Vibrant red is the first color  to assault your eye as you walk into Timothy Norris’ exhibit of huge acrylic paintings, charcoal drawings, and sculptures in the Paul Collins Gallery at GRCC. Molten lava erupts through black rock leaving gray ash in its wake, and green slopes hide hearts of flame.

“Over the past several years, I’ve been exploring the varied symbolism of fire in my paintings,” Norris said. “Then I realized it made a lot of sense to also start making drawings using the by-products of fire– charcoal, embers, ashes, and other carbon based media- as an extension of the fire theme.”

The artist’s fascination with fire has led to inspiration in other ways, some of which has come from the book entitled “Touched with Fire: Manic-Depressive Illness and the Creative Temperament,” written by Kay Redfield Jamison.

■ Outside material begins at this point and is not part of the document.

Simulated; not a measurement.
{"formula": "Rb2PdRh2S4", "space_group": "Fmmm", "property": "Bader charges", "method": {"name": "r²SCAN, with Bader's analysis of the density", "program": "our DFT code", "known_error": "In our tests on over 100 crystals, our DFT code's and VASP's mean charges of an element differed by 0.01 e in the median, and by about 0.3 e at most, in perchlorates, where our DFT code's match a calculation with all the electrons."}, "notes": ["A Bader charge is not an oxidation state: in a salt it's usually smaller, and in an alloy it also counts how the atoms share the space.", "Our own script averages the atoms' charges, and gives any maximum of the density on a bond between two like atoms of a non-metal or metalloid to those atoms.", "The remaining notes are on the crystal's structure and ground state.", "r²SCAN can choose the wrong magnetic order, or give one to a crystal that really has none."], "caution": "The crystal's structure or ground state is in some doubt; see the notes after the results.", "values": {"mean_charges_e": {"Rb": 0.83, "Pd": 0.25, "Rh": 0.33, "S": -0.64}, "mean_basin_volumes_Å3": {"Rb": 27.5, "Pd": 18.7, "Rh": 19.1, "S": 26.7}}, "structure": {"cell": {"a": 6.006, "b": 10.578, "c": 13.76}, "sites": [["Rb", "8i", 0, 0, 0.3418], ["Pd", "4a", 0, 0, 0], ["Rh", "8e", 0.25, 0.25, 0], ["S", "16m", 0, 0.1666, 0.1133]], "relaxed_in": "r²SCAN", "starting_structure": "a calculated one from the Open Quantum Materials Database"}, "ground_state": {"method": "r²SCAN", "program": "our DFT code", "energy_above_hull_meV_per_atom": 27, "magnetic_order": "antiferromagnetic"}, "notes_on_the_results": {"notes": ["The remaining notes are on the crystal's structure and ground state.", "Calculated moments can open a gap as narrow as this crystal's in one that is really a metal, as r²SCAN's do in TaSe₂, though a real gap may also be wider.", "The ground state leaves out spin–orbit coupling, which is strong on Rh, and can change or remove the moments, and with them the order and any gap."]}, "run_times": {"this_property": ["Our DFT code, r²SCAN single point with Bader charges (18 atoms, 108 k-points, spin-polarised): 43 s on 16 vCPUs (Intel Xeon)."]}}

“Over the years, I’ve read many biographies of artists, musicians, and writers,” Norris said. “It’s sobering to note the high number of creative individuals throughout history who apparently suffered from severe bipolar disorder.” This paradox led to the creation of a sculpture, “Earthwork Model #5: Bipolarity Memorial,” a small-scale prototype for a larger environmental piece, a design that plays off Robert Smithson’s “Spiral Jetty.”

Norris’ art ought to be viewed in person to be fully appreciated for its intensity of color and the minute details of his charcoal work.